In a similar tone, Len DeFrancisci, chair of the History Committee of National Pasta Association, told us via email that “more than likely, just about every culture developed their own form of pasta because it is a very basic food. There’re even some wooden figurines showing people kneading dough that was uncovered in ancient Egyptian tombs.”
Giancarlo Gonizzi, coordinator at the Parma Food Museums, told us via email, “the history of pasta is extremely complex.” He stated that “pasta production began in the Middle East and spread to the Mediterranean countries and Italy thanks to the Arabs around the 8th-9th century,” adding that “recent studies have also hypothesized an important role of Jewish communities in the spread of pasta.”
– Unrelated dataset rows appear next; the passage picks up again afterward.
Surrogate-model predictions for known or invented materials (not first-principles results)

antifluorite-structured Na2O(111) covered by CoAl(110) was studied in ML-r²SCAN+rVV10 (remark: this method failed a lab check), where its work of separation equals 0.55 J/m².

Approximate values from a learned model (not calculations):

- MnV3O9 (010) (C2221, #20), from the bulk band edges: ML-HSE06 electron affinity 6.50 eV
- Ca2SiS8O28 (P21/c), (001) surface, from the bulk band edges: ML-r2SCAN electron affinity 3.12 eV
- Sc(NH3)Cl3 (P-1), (101) surface, from the bulk band edges: ML-r2SCAN+rVV10 electron affinity 3.53 eV
- Hf3GeSe8 (10-1) (P2, #3), from the bulk band edges: ML-HSE06 electron affinity 4.85 eV
- Fe2AlV3O12 (P63/m), (0001) surface, from the bulk band edges: ML-r2SCAN+U electron affinity 5.51 eV
- Ca3BiBRu6O21 (20-1) (P21, #4), from the bulk band edges: ML-r2SCAN electron affinity 5.53 eV
- La3InSn2Te8 (100) (Pnma, #62), from the bulk band edges: ML-HSE06 electron affinity 4.10 eV
- Y3B5O12 (110) (Ia-3d, #230), from the bulk band edges: ML-r2SCAN electron affinity 1.65 eV
- In2CuO4 (010) (Pnma, #62), from the bulk band edges: ML-r2SCAN electron affinity 5.09 eV
- Al2S2Se (110) (Imm2, #44), from the bulk band edges: ML-HSE06 electron affinity 3.63 eV
- Ga3Ni6SbP2O18 (2-21) (P-1, #2), from the bulk band edges: ML-r2SCAN+U electron affinity 4.09 eV
- CeO2 (100) (P42/mnm, #136), from the bulk band edges: ML-r2SCAN+rVV10 electron affinity 5.15 eV
- BiPO4 (001) (Pbcn, #60), from the bulk band edges: ML-HSE06 electron affinity 3.16 eV
- Cs2FeO4 (001) (Pnma, #62), from the bulk band edges: ML-r2SCAN electron affinity 2.28 eV
- KF (Fm-3m), (110) surface, from the bulk band edges: ML-r2SCAN electron affinity -0.28 eV
- SrMg(AsO4)F (100) (C2/c, #15), from the bulk band edges: ML-r2SCAN electron affinity 2.49 eV
- Sc2PtAuSiSb (21-31) (R3m, #160), from the bulk band edges: ML-HSE06 electron affinity 3.17 eV
- Ra2YInS5 (100) (Cmc21, #36), from the bulk band edges: ML-HSE06 electron affinity 2.74 eV
- BSb (F-43m), (110) surface, from the bulk band edges: ML-r2SCAN electron affinity 3.64 eV
- polar orthorhombic ZrO2 (210), from the bulk band edges: ML-HSE06 electron affinity 1.99 eV
- Ga2Te3 (110) (I41md, #109), from the bulk band edges: ML-HSE06 electron affinity 3.62 eV
- GdSeS (001) (Pnma, #62), from the bulk band edges: ML-r2SCAN electron affinity 5.07 eV
- Ag2Ga2SeS3 (001) (C2, #5), from the bulk band edges: ML-r2SCAN electron affinity 4.48 eV
- ScNiO4 (110) (C2/c, #15), from the bulk band edges: ML-r2SCAN electron affinity 5.69 eV
- La4Ga6O15 (001) (Ima2, #46), from the bulk band edges: ML-HSE06 electron affinity 1.99 eV
- AgRuF6 (11-20) (R-3, #148), from the bulk band edges: ML-r2SCAN electron affinity 7.01 eV
- BaAl2Si2S8 (102) (P-1, #2), from the bulk band edges: ML-r2SCAN electron affinity 3.24 eV
- CdTiBr6 (Fm-3m), (111) surface, from the bulk band edges: ML-HSE06 electron affinity 5.24 eV
- Li2LaInSe4 (001) (I-42m, #121), from the bulk band edges: ML-HSE06 electron affinity 3.12 eV
- Ca2TeS (10-14) (R-3m, #166), from the bulk band edges: ML-HSE06 electron affinity 2.56 eV
- BiAlTeO6 (110) (Pna21, #33), from the bulk band edges: ML-HSE06 electron affinity 3.57 eV
- CaCl2 (10-11) (P-3m1, #164), from the bulk band edges: ML-HSE06 electron affinity 1.83 eV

Ongoing Debate on Pasta Origins
However, food historian Silvano Serventi’s book titled “Pasta: The Story of a Universal Food,” which Gonizzi referred us to, presents a different perspective. Serventi wrote that the origin of pasta products “remains the subject of speculation” and “cannot be explained by the simple movement of objects or people.”
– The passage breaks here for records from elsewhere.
## amorphous Zn0.95Zr0.05O0.74N0.21
ML-r2SCAN+rVV10 results
remark: a learned potential made the glass
dens.: 5.46 g/cm3

## NiInCr4S8 (F-43m)
ML-DFT (r2SCAN) results
shear elastic modulus: 40.7 GPa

“Nowadays it seems difficult to attribute full credit for the invention of pasta to the Arabs, but this does not mean that they played no role in the spread of certain types of pasta products,” he summarized, further elaborating:
If, as is so commonly reported, the Arabs really did introduce the technique of drying pasta into Sicily, it would appear that the Sicilians quickly surpassed their teachers, and developed the art as it had been developed nowhere else. It is anything but surprising that intensive pasta production should have developed first in Sicily, since the island had all the appropriate characteristics for its pursuit.
Anthony Buccini, a scholar specializing in historical linguistics and sociolinguistics, with a particular interest in the foodways of the Mediterranean world, argued in 2013 and 2015 that the Arab influence on pasta in Italy may be overstated. Buccini claimed that pasta’s history in Southern Italy and Genoa predates significant Arab involvement and “many scholars invent erroneous etymologies when they claim that certain consonantal shifts between Arabic and medieval Italian dialects are ‘evidence’ for the Arab origination of these pasta dishes.”
“Though today it is communis opinio [common opinion] that the Arabs introduced pasta, especially dried pasta, to Sicily and from there it spread to the continent, there is no evidence to support this theory,” Buccini wrote in a 2024 paper from the Dublin Gastronomy Symposium conference, “There is, however, ample evidence both textual and linguistic that this food has been known in southern Italy at least since classical times.”
We have reached out to Buccini, Culinary Historians of NY, and other food history experts and organizations for comment and will update this report if we receive any responses.